Currently, it looks like a Halloween Brexit will be the new deadline, with October 31st as the final extension. However, if a deal is signed off by Parliament before this date then we can leave quicker. Talks are still ongoing as to what the deal will look like, and I will keep readers updated as soon as I know.

However, I wanted to keep mentioning non-Brexit news, as it struggles to see the light in the media. On Wednesday the Secretary of State for Defence held a debate on our continuous at sea deterrent. 2019 marks the 50th anniversary of there always being a Royal Navy Ballistic Missile Submarine at sea, providing the nation’s deterrent and ensuring the United Kingdom remains safe.

The Government remains committed to retaining the continuous at sea nuclear deterrent to provide the ultimate guarantee of our safety, as long as the global security situation makes that necessary. The Dreadnought submarines are set to replace the Vanguard Class in the 2030s and will have a lifespan of at least 30 years.

I would like to take this opportunity to pay tribute to the hundreds of brave submariners who have ensured the continuation of our nuclear deterrent over the last 50 years and to ultimately the safety of the United Kingdom. Our nuclear deterrent is the ultimate guarantee of our security in the current threat environment and in face of increasing Russian aggression, which continues to undermine Euro-Atlantic security and the rules-based international order, our nuclear deterrent is more important than ever.

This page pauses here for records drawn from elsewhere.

DFT results

We ran DFT-HSE06 on Tl3In5Se8 [P422] and found that its valence band complexity factor N_v*K* from HSE06 is 1.5, its minimum effective mass of holes over all directions at the HSE06 level is 0.35 m_e, its m_h* in the heaviest direction (HSE06) is 2.18 m_e, its smallest HSE06 direct gap between the top two valence bands near the band edge is 1.02 eV, its assured HSE06 complexity factor for holes is 1.5 and its assured m*_DOS,h (HSE06) is 0.65 m_e.
When Zn2SiO4 [I-42d] is calculated with DFT-HSE06, the valence band complexity factor N_v*K* from HSE06 is 4.8, the minimum effective mass of holes over all directions at the HSE06 level is 4.45 m_e, the m_h* in the heaviest direction (HSE06) is 8.56 m_e, the smallest HSE06 direct gap between the top two valence bands near the band edge is 0.03 eV, the assured HSE06 complexity factor for holes is 4.8 and the assured m*_DOS,h (HSE06) is 13.16 m_e.
When InS [Pnnm] is calculated with DFT-HSE06, the valence band complexity factor N_v*K* from HSE06 is 2.3, the minimum effective mass of holes over all directions at the HSE06 level is 0.35 m_e, the m_h* in the heaviest direction (HSE06) is 1.18 m_e, the smallest HSE06 direct gap between the top two valence bands near the band edge is 0.51 eV, the assured HSE06 complexity factor for holes is 2.3 and the assured m*_DOS,h (HSE06) is 1.00 m_e.
When CaZnOS [P6_3mc] is calculated with DFT-HSE06, the valence band complexity factor N_v*K* from HSE06 is 1.2, the minimum effective mass of holes over all directions at the HSE06 level is 0.76 m_e, the m_h* in the heaviest direction (HSE06) is 3.14 m_e, the smallest HSE06 direct gap between the top two valence bands near the band edge is 0.05 eV, the assured HSE06 complexity factor for holes is 1.2 and the assured m*_DOS,h (HSE06) is 1.12 m_e.
We ran DFT-HSE06 on SrZnO2 [Pnma] and found that its valence band complexity factor N_v*K* from HSE06 is 3.7, its minimum effective mass of holes over all directions at the HSE06 level is 0.78 m_e, its m_h* in the heaviest direction (HSE06) is 33 m_e, its smallest HSE06 direct gap between the top two valence bands near the band edge is 0.00 eV, its assured HSE06 complexity factor for holes is 3.4 and its assured m*_DOS,h (HSE06) is 4.22 m_e.
We ran DFT-HSE06 on ordered Cd0.125Zn0.875Se [F-43m] and found that its valence band complexity factor N_v*K* from HSE06 is 1.9, its minimum effective mass of holes over all directions at the HSE06 level is 0.71 m_e, its m_h* in the heaviest direction (HSE06) is 0.71 m_e, its smallest HSE06 direct gap between the top two valence bands near the band edge is 0.00 eV, its assured HSE06 complexity factor for holes is 1.9 and its assured m*_DOS,h (HSE06) is 1.09 m_e.
When SrS3 [P-42_1m] is calculated with DFT-HSE06, the valence band complexity factor N_v*K* from HSE06 is 2.4, the minimum effective mass of holes over all directions at the HSE06 level is 2.19 m_e, the m_h* in the heaviest direction (HSE06) is 2.99 m_e, the smallest HSE06 direct gap between the top two valence bands near the band edge is 0.02 eV, the assured HSE06 complexity factor for holes is 2.4 and the assured m*_DOS,h (HSE06) is 3.82 m_e.
We ran DFT-HSE06 on Cd4TeSe3 [Pmm2] and found that its valence band complexity factor N_v*K* from HSE06 is 1.3, its minimum effective mass of holes over all directions at the HSE06 level is 0.20 m_e, its m_h* in the heaviest direction (HSE06) is 2.26 m_e, its smallest HSE06 direct gap between the top two valence bands near the band edge is 0.09 eV, its assured HSE06 complexity factor for holes is 1.3 and its assured m*_DOS,h (HSE06) is 0.56 m_e.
| Crystal | Space group | System | Method | Result |
|---|---|---|---|---|
| Au3Ga3SSe5 | Cm, #8 | using the In3Ga3SSe5 cell parameters | r²SCAN | DOS within ~0.4 eV of EF 0.293 states/eV per atom |
| dimolybdenum boride (Mo2B) | P-31m, #162 | - | GGA-PBEsol | DOS within ~0.4 eV of EF 0.529 states/eV per atom; VRH shear modulus G 136.2 GPa; VRH Young's modulus 349.9 GPa; elastic modulus C11 430.1 GPa; elastic modulus C12 173.6 GPa; elastic modulus C13 200.3 GPa |
| Zr2AgAuZn2 | Amm2, #38 | - | r2SCAN+SOC | DOS within ~0.4 eV of EF 0.560 states/eV per atom |
| In5GaAs3Bi3 | P3m1 | - | GGA-PBEsol | DOS within ~0.4 eV of EF 0.138 states/eV per atom; VRH shear modulus G 17.00 GPa; VRH Young's modulus 45.15 GPa; elastic modulus C11 67.39 GPa; elastic modulus C12 32.67 GPa; elastic modulus C13 28.74 GPa |
| Sr2CoIrIn4 | Amm2 | - | r2SCAN+rVV10 | DOS within ~0.4 eV of EF 0.678 states/eV per atom; formation energy referenced to the Cmcm phases of SrIrIn2 and SrCoIn2 5.237 meV atom⁻¹ |
| cubic MgTi2O4 | - | under uniaxial strain of +2% in the [001] direction, other dimensions fixed | r2SCAN+rVV10 | DOS within ~0.4 eV of EF 0.609 states/eV per atom |
| Ba4Ir2Pt2C3N | Fmmm, #69 | - | LAK | DOS within ~0.4 eV of EF 0.366 states/eV per atom |
| Pd3Pt3Ag2 | P2/m, #10 | - | LDA | DOS within ~0.4 eV of EF 1.219 states/eV per atom |
| Ga3N2As | P3m1, #156 | (10-10) plane strained biaxially by +2% | HSEsol | DOS within ~0.4 eV of EF 0.073 states/eV per atom; avg. in-plane stress (+ = tension) 5.320 GPa |
| CoNiAu2Sn8 | I4/mmm, #139 | - | GGA-PBEsol | DOS within ~0.4 eV of EF 0.493 states/eV per atom; max. Γ phonon freq. (computed cell) 167.1 cm^-1; formation energy referenced to the P4/mmm phases of CoAuSn4 and NiAuSn4 -1.948 meV atom⁻¹ |
| YLuCo4Ge4 | Cmmm, #65 | - | HISS | DOS within ~0.4 eV of EF 0.211 states/eV per atom; VRH shear modulus G 104.4 GPa; VRH Young's modulus 255.0 GPa; max. Γ phonon freq. (computed cell) 333.5 cm^-1; formation energy referenced to the I4/mmm phases of YCo2Ge2 and LuCo2Ge2 1.026 meV atom⁻¹; VRH Poisson's ratio 0.221 |
| PdPtAuCu2 | Cm | - | BEEF-vdW | DOS within ~0.4 eV of EF 0.548 states/eV per atom; formation energy referenced to the C2/m phases of Pd2AuCu2 and Pt2AuCu2 -0.960 meV atom⁻¹ |
| Fe2NiTe3 | R-3c, #167 | - | GGA-PBEsol | DOS within ~0.4 eV of EF 0.936 states/eV per atom; VRH shear modulus G 63.26 GPa; VRH Young's modulus 164.1 GPa; max. Γ phonon freq. (computed cell) 247.6 cm^-1; VRH Poisson's ratio 0.297; isotropic aggregate VP 4.915 km/s |
| KNaN2Cl | C2/m, #12 | - | GGA-PBEsol | DOS within ~0.4 eV of EF 0.450 states/eV per atom; VRH shear modulus G 11.85 GPa; VRH Young's modulus 30.28 GPa; max. Γ phonon freq. (computed cell) 1876 cm^-1; formation energy referenced to the C2/m phases of K2N2Cl and Na2N2Cl 15.22 meV atom⁻¹; VRH Poisson's ratio 0.277 |
| RuCoNi2Si8 | P4/mmm | - | LDA | DOS within ~0.4 eV of EF 0.327 states/eV per atom |
| Zr8AsP3 | I4mm | - | vdW-DF3-opt2 | DOS within ~0.4 eV of EF 0.603 states/eV per atom |
| Sc4Pd3AuAg4 | Imm2 | - | GGA-PBEsol | DOS within ~0.4 eV of EF 0.508 states/eV per atom; VRH shear modulus G 42.14 GPa; VRH Young's modulus 113.2 GPa; max. Γ phonon freq. (computed cell) 244.7 cm^-1; formation energy referenced to the I4mm phases of ScAuAg and ScPdAg -1.081 meV atom⁻¹; VRH Poisson's ratio 0.343 |
| RuPt3 | Pm-3m | - | LDA | DOS within ~0.4 eV of EF 1.377 states/eV per atom; ΔE_mix vs. Fm-3m Pt and Fm-3m Ru 37.46 meV atom⁻¹ |
| Ti6HfSiC4 | P-6m2, #187 | using the Ti6AlSiC4 cell parameters | GGA-PBEsol | DOS within ~0.4 eV of EF 0.427 states/eV per atom |
| AgCr4NiS8 | F-43m, #216 | - | LDA | DOS within ~0.4 eV of EF 0.513 states/eV per atom; spin polarization around the Fermi energy 49.35 %; maximum spin magnetic moment on a single atom 2.397 μ_B |
| Pb5SnS5Te | P3m1 | -3% biaxial strain in the (11-20) plane | LDA | DOS within ~0.4 eV of EF 0.087 states/eV per atom |
| Y2Hf2Ru3Ir | I4mm, #107 | - | OFR2 | DOS within ~0.4 eV of EF 0.308 states/eV per atom |
| BaSrAu4Ag2Zn4 | C2/m, #12 | pressurized to 1.5 GPa | vdW-DF-cx | DOS within ~0.4 eV of EF 0.365 states/eV per atom |
| V2S | P4/nmm, #129 | - | optB88-vdW | DOS within ~0.4 eV of EF 0.729 states/eV per atom |
| Mn4ZnGa3Ge4 | Amm2 | - | GGA-PBEsol | DOS within ~0.4 eV of EF 0.482 states/eV per atom; spin polarization around the Fermi energy -29.19 %; VRH shear modulus G 72.90 GPa; VRH Young's modulus 184.8 GPa; max. Γ phonon freq. (computed cell) 302.4 cm^-1; maximum spin magnetic moment on a single atom 1.948 μ_B |
| NbSn2PtSe8 | P2/m | - | rVV10 | DOS within ~0.4 eV of EF 0.432 states/eV per atom; VRH shear modulus G 16.08 GPa; VRH Young's modulus 42.18 GPa; VRH Poisson's ratio 0.312 |
| Ti6Al3CN2 | C2/m, #12 | using the Hf6Al3CN2 cell parameters | optB88-vdW | DOS within ~0.4 eV of EF 0.694 states/eV per atom |
| Ti8CO | Fm-3m, #225 | - | SCAN | DOS within ~0.4 eV of EF 0.990 states/eV per atom; formation energy referenced to the Pm-3m phases of Ti4O and Ti4C -24.87 meV atom⁻¹ |
| Al5B2P2N5 | R3m, #160 | - | HSE06 | DOS within ~0.4 eV of EF 0.084 states/eV per atom |
| Mg2Sc2Co | I4/mmm, #139 | - | vdW-DF-cx | DOS within ~0.4 eV of EF 0.643 states/eV per atom; spin polarization around the Fermi energy -0.75 %; maximum spin magnetic moment on a single atom 0.778 μ_B |
| TaFeNi2 | I4/mmm, #139 | - | AM05 | DOS within ~0.4 eV of EF 0.808 states/eV per atom; spin polarization around the Fermi energy -50.36 %; maximum spin magnetic moment on a single atom 1.750 μ_B |
| LaRhGe3 | Fmm2, #42 | - | LAK | DOS within ~0.4 eV of EF 0.300 states/eV per atom |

More non-Brexit news too, this week the Department for Education announced the first 12 Institutes of Technology. These new centres, backed by £170 million of Government investment, will equip young people with the skills they need to build well paid, rewarding careers.

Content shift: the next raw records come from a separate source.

We ran B3LYP-D4/C-PCM with no outer waters on Cu(C₂H₄NO₂)(H₂O)₄⁺ (aq) (octahedral, doublet, ligand bound by 1 amine N and 1 carboxyl O; ligand, in any protonation state: glycinate) and found that its d(O–H) of the most positively charged hydrogen is 0.972 Å, its zero-point vibrational energy (ZPVE) is 437.8 kJ/mol and its coordination number of Cu is 6.

We ran HSE06 on r2SCAN geometries on Co migration by the vacancy mechanism in Ti3SiC2 (P63/mmc) (on Si's site, paired with a vacancy of Si) (remark: not checked against measurements; a lower path may be missing; a hybrid on so coarse a k-mesh is unreliable in a metal; activation energies built on it missed their lab check) and found that its in-plane migration barrier, (001) plane is 0.81 eV.

When 1L-WS₂ on 1L-MoS₂ (antiparallel, AbA CbC) (stacking order: bottom → top, anions: uppercase, lattices: strained to match, doping: symmetric dual gate, carrier temperature: 300 K, geometry: fixed) is calculated with r2SCAN+rVV10 (remark: not checked against measurements), the fraction of the added charge held by layer 1 from the bottom with the stack doped to 0.3×10¹³ electrons per cm² is 1, the fraction of the added charge held by layer 2 from the bottom with the stack doped to 0.3×10¹³ electrons per cm² is 0.00, the fraction of the added charge held by layer 1 from the bottom with the stack doped to 1×10¹³ electrons per cm² is 1, the fraction of the added charge held by layer 2 from the bottom with the stack doped to 1×10¹³ electrons per cm² is 0.00, the fraction of the added charge held by layer 1 from the bottom with the stack doped to 3×10¹³ electrons per cm² is 0.93 and the fraction of the added charge held by layer 2 from the bottom with the stack doped to 3×10¹³ electrons per cm² is 0.07.

When the reaction CFClI₂(g) + e⁻ → CFI₂⁺(g) + Cl⁻(g) + e⁻ is calculated with PBE0-D3(BJ)//ωB97X-D3(BJ) (remark: not checked against measurements), the thermochemical reaction threshold ΔE(0 K) is 7.21 eV.

We ran RPBE on r2SCAN+rVV10 geometries on a ferroelectric Pca2_1 Hf₀.₅Zr₀.₅O₂(001) film sandwiched between W(110) electrodes under short-circuit conditions (8 cation planes thick, ordered alloy, bcc W strained to fit the film, abrupt single-domain model, polarization counted from cubic fluorite, with 1/6 O added for each outermost cation at its top interface, at the bottom electrode) (remark: the same calculation in r2SCAN+rVV10 missed its lab check; includes any change in the interface's bonding) and found that its Φn(P away from electrode) − Φn(P toward electrode) is -0.26 eV.

When o-HfO₂ (Pca2₁, polar) with 3.12% of O sites vacant and uncompensated ((001) film at 0% biaxial strain, Hf32O62 cell, uniform polarization reversal through the tetragonal structure) is calculated with PBEsol (remark: the same calculation in r2SCAN+rVV10 missed its lab check; real films switch at far lower fields), the intrinsic switching field from the maximum slope of the energy path, forward is 17.7 MV/cm and the ideal coercive field from the steepest point of the switching energy profile, backward is 17.6 MV/cm.

We ran PBEsol on rescaled r2SCAN geometries on a free-standing (100) slab, 0.63 nm thick, of Mo (Im-3m, #229) (4 atomic layers thick, top surface covered by an ordered nitrogen overlayer at 10.1 atoms nm⁻², T = 300 K, current ∥ [011]) (remark: not checked against measurements; functionals differ widely on its moments) and found that its width-normalized ballistic conductance at ΔEF = -0.2 eV is 8.43 G₀/nm, its width-normalized ballistic conductance at ΔEF = -0.1 eV is 9.50 G₀/nm, its width-normalized ballistic conductance at ΔEF = +0.1 eV is 10.8 G₀/nm and its width-normalized ballistic conductance at ΔEF = +0.2 eV is 10.7 G₀/nm.

We ran ωB97X-D3(BJ) on gaseous AlCl(OEt) (name: chloro(ethoxo)aluminium) and found that its Al–Cl interatomic distance is 2.116 Å, its Al–O interatomic distance is 1.684 Å and its θ(Cl–Al–O) is 118 deg.

When OH-terminated a-Al₂O₃ with 7.2 HF/nm² adsorbed (rearranged structure) (simulation cell with a 1.11 nm² cross-section parallel to the surface) is calculated with r2SCAN+rVV10 (remark: a rebuilt layer, which a real surface needn't reach; one patch of a glass that a learned potential made), the mean Bader charge per added hydrogen atom bonded to 1 O is 0.63 e and the mean H-O bond length for added H bonded to 1 O is 0.977 Å.

We ran rev-vdW-DF2 on cleavage of fluorine from surface-bound TaF₅, with TaF₄ and F both staying adsorbed, on TaSi₂(10-12) terminated by silicon (remark: this method missed its lab check; the barrier may be too low, as DFT didn't follow the whole path) and found that its Ea from the adsorbed reactant is 0.41 eV and its ETS relative to the gas-phase reactant is -0.31 eV.

We ran rev-vdW-DF2//r2SCAN+rVV10 on the reaction N-H* + MoO2Cl2 → N-MoO2Cl* + HCl on (111)-oriented TiN terminated by a full monolayer of NH instead of the next plane of nitrogen (cell footprint 0.93 nm²) (remark: r2SCAN+rVV10 missed its lab check on barriers) and found that its ΔETS (vs. separated reactants) is 0.26 eV.

When randomly located hydrogen interstitial defects (H_i) in CoSi₂ (cobalt silicide) (Fm-3m, #225) (12.1 for every 100 atomic sites of the perfect crystal) is calculated with PBEsol (remark: not fully relaxed), the density of states at the Fermi level is 0.23 states/(eV atom).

| Formula | Space group | Case | Functional | Result |
|---|---|---|---|---|
| InB3N2P2 | P-6m2, no. 187 | - | rVV10 | density of states within about 0.2 eV of the Fermi level 0.071 states/eV per atom |
| LiPdGa2 | Fm-3m, no. 225 | +1.6% (001) biaxial strain | PBEsol | density of states within about 0.2 eV of the Fermi level 0.235 states/eV per atom; mean Fermi velocity 10.33 10⁵ m/s; energy relative to the unstrained cell 1.826 meV/atom; mean in-plane stress, positive in tension 1.324 GPa |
Calculations on the reaction [C4H9O3P]H* + RuCp2 → [C4H9O3P]Ru(C5H5)* + CpH (RuCp2 = bis(cyclopentadienyl)ruthenium) at a full inhibitor layer of butylphosphonic acid (bound by BuPO3H2 + OH* → PC4H10O3* + H2O; 0.7 per nm²) on methylated a-SiO₂ representing SiOCH, with surface densities of 2.8 nm⁻² for Si-CH₃ and 1.4 nm⁻² for OH (cell footprint 1.45 nm², gas pressure set to 10 Pa) with transition-state theory on ωB97M-V//r2SCAN+rVV10 (remark: not checked against measurements; one patch of a glass that a learned potential made; the slab may have a lower form; with estimated vibrations) yield a log10(r_net / s⁻¹) per site at 150 °C, competing reactions neglected of -21.9, a log10(r_net / s⁻¹) per site at 250 °C, competing reactions neglected of -17.8 and a log10(r_net / s⁻¹) per site at 350 °C, competing reactions neglected of -15.0. With transition-state theory on rev-vdW-DF2//r2SCAN+rVV10, we obtain for the reaction Ru(EtCp)2 → Ru(EtCp)* + EtCp* (Ru(EtCp)2 = bis(ethylcyclopentadienyl)ruthenium) on clean (0001) surface of ruthenium (cell footprint 1.01 nm², gas pressure set to 10 Pa) (remark: this method missed its lab check on sticking probabilities; a higher saddle may lie on the way; a structure isn't fully relaxed; crowded by its periodic images; the adsorbed molecule has a nearly broken bond; with estimated vibrations) a log10(r_net / s⁻¹) per site at 150 °C, competing reactions neglected of -4.5, a log10(r_net / s⁻¹) per site at 250 °C, competing reactions neglected of -1.1, a log10(r_net / s⁻¹) per site at 350 °C, competing reactions neglected of 1.1 and a log10(r_net / s⁻¹) per site at 450 °C, competing reactions neglected of 2.8. With transition-state theory on optB88-vdW//r2SCAN+rVV10, we obtain for the reaction O-[C3H9Si]* + Hf(NMe2)4 → O-Hf(NMe2)3* + [C3H9Si]NMe2 (Hf(NMe2)4 = tetrakis(dimethylamido)hafnium) at a full inhibitor layer of (dimethylamino)trimethylsilane (bound by SiMe3(NMe2) + H* → SiC3H9* + C2H7N; 2.0 per nm²), less one molecule per cell, on β-Si3N4(0001) with 6.0 OH and 6.0 NH per nm² (1.50 nm² cell, gas at 10 Pa) (remark: not checked against measurements; an unconfirmed saddle; the separated products may be too high; the slab has a lower form; with estimated vibrations) a log10(r_net / s⁻¹) per site at 150 °C, competing reactions neglected of -18.5, a log10(r_net / s⁻¹) per site at 250 °C, competing reactions neglected of -13.6 and a log10(r_net / s⁻¹) per site at 350 °C, competing reactions neglected of -11.8. With transition-state theory on optB88-vdW//r2SCAN+rVV10, we obtain for the reaction MoCl5 → MoCl4* + Cl* on wz-CoO(0001) with 5.7 bridging OH nm⁻², as a model of the native oxide on cobalt (cell footprint 1.40 nm², gas pressure set to 10 Pa) (remark: r2SCAN+rVV10 missed its lab check on sticking probabilities; a higher saddle may lie on the way; a lower path may exist; includes a rearrangement of the surface; its electronic state is in doubt; other bonds change too; the product can fall back, so it assumes a further step that takes 1 s; this method nearly closes the oxide's gap) a log10(r_net / s⁻¹) per site at 150 °C, competing reactions neglected of -2.0, a log10(r_net / s⁻¹) per site at 250 °C, competing reactions neglected of -1.6, a log10(r_net / s⁻¹) per site at 350 °C, competing reactions neglected of -1.3 and a log10(r_net / s⁻¹) per site at 450 °C, competing reactions neglected of -1.1.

University is not for everyone, and on my school visits, many students have said they feel pushed to go to University. 2 of these centres will be built in the West Midlands and will provide a technical education linking with Universities and industry leaders such as Nissan, Siemens and Microsoft. Investing 2 of these centres in the West Midlands will open doors for our younger people, and I will push for more to be built here if the demand wants it.

A final piece of news, to finish off the week – Finn’s Law. I met police dog Finn a few weeks back when the bill to protect service animals was being debated in the House of Commons. I am very pleased to say that this week the House of Lords approved it and the Queen approved the law this week. Excellent news for Finn, service dogs and animal lovers!

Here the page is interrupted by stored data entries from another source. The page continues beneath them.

Cs1 Np1 O8 P2 (P-3), evaluated at temperature T = 300 K by DFT-r2SCAN → median free path (heat carriers) 9.3 nm, median speed (heat carriers) 1.7 km/s, median lifetime (heat carriers) 5.4 ps
Cu3Au-type PtCu<sub>3</sub>, evaluated at temperature T = 300 K by DFT-r2SCAN → median free path (heat carriers) 14 nm, median speed (heat carriers) 2.3 km/s, median lifetime (heat carriers) 5.3 ps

Calculated properties

crystal  symmetry  system  method  lowest zone-center optical phonon frequency (negative if imaginary) [cm-1]
2H-Ge  -  -  DFT (PBE)  53.79
ordered Cd₀.₅Zn₀.₅O  P-4m2  ε_biax = -1.2% in the (001) plane  PET-MAD-S 1.6 (machine-learned potential)  96.68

With vdW-DF-cx, we obtain for Sn incorporated on the Ga sublattice (site 2 of 4) in Al₄Ga₄As₅Sb₃ in No. 156 (substituted fraction x = 1/12) (remark: doubtful: it includes the strain energy of another functional's geometry) a ΔE_sub of 0.96 eV. Calculations on Se incorporated on the Sb sublattice in Mg₂BaSb₂ in No. 15 (substituted fraction x = 1/16) with DFT-r2SCAN (remark: doubtful: it includes the strain energy of another functional's geometry) yield a ΔE_sub of -0.44 eV. Calculations on Cd incorporated on the Ga sublattice in BiGa₂Au₉ in No. 191 (substituted fraction x = 1/6) with PET-OMAD-S (machine-learned potential) yield a ΔE_sub of 0.43 eV. With SevenNet-0 (machine-learned potential), we obtain for Sb substituting for Mg in MgCd3Zn2O6 in Pm (1 in 4) a ΔE_sub of 3.04 eV. Calculations on Ca incorporated on the Ti sublattice in β-AuTi₃ (substituted fraction x = 1/24) with MS1 (remark: doubtful: it includes the strain energy of another functional's geometry) yield a ΔE_sub of 2.77 eV. Calculations on Cd incorporated on the Mg sublattice (site 2 of 2) in Zn₃Mg₅O₈ in No. 139 (substituted fraction x = 1/10) with vdW-DF3-opt2 yield a ΔE_sub of 4.32 eV. With r²SCAN+SOC, we obtain for W incorporated on the Ta sublattice in Ta₂ScK₃O₉ in No. 164 (substituted fraction x = 1/6) a ΔE_sub of 0.25 eV. With DFT-r2SCAN, we obtain for Fe incorporated on the Cu sublattice in CuTi₅Sb₂ in No. 15 (substituted fraction x = 1/4) a ΔE_sub of 0.41 eV. With rVV10, we obtain for I incorporated on the Se sublattice in Mo₂SeTe₃ in No. 10 (substituted fraction x = 1/4) a ΔE_sub of 1.00 eV. Calculations on B incorporated on the N sublattice in Ta₂CN in No. 36 (substituted fraction x = 1/8) with DFT-HSE06 (remark: doubtful: it includes the strain energy of another functional's geometry) yield a ΔE_sub of 3.67 eV. Calculations on Re incorporated on the W sublattice in cubic WO₃ (substituted fraction x = 1/8) with DFT-r2SCAN (remark: doubtful) yield a ΔE_sub of 1.93 eV. With PET-OMAD-S (machine-learned potential), we obtain for Al incorporated on the Ga sublattice in GaY₃N in No. 166 (substituted fraction x = 1/7) a ΔE_sub of 0.30 eV.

This week the House of Commons is not sitting, this means MPs return to their constituencies and can catch up on constituency matters. I know my diary has seen a lot of changes due to Brexit, and so I am looking forward to meeting residents and groups that I should have seen a little earlier.

I am also hoping to hand over a cheque of £125 to St Giles Hospice, as part of a charity bet I placed for the Grand National. Sadly ‘Walk in the Mill’ didn’t take the No 1 spot, however having put it on as an each-way bet, we have managed to make a little bit of money for a great cause. I hope your workplace sweepstakes saw many successes too!


As ever, if you see me out and about do not hesitate to stop for a chat – does not have to be about Brexit!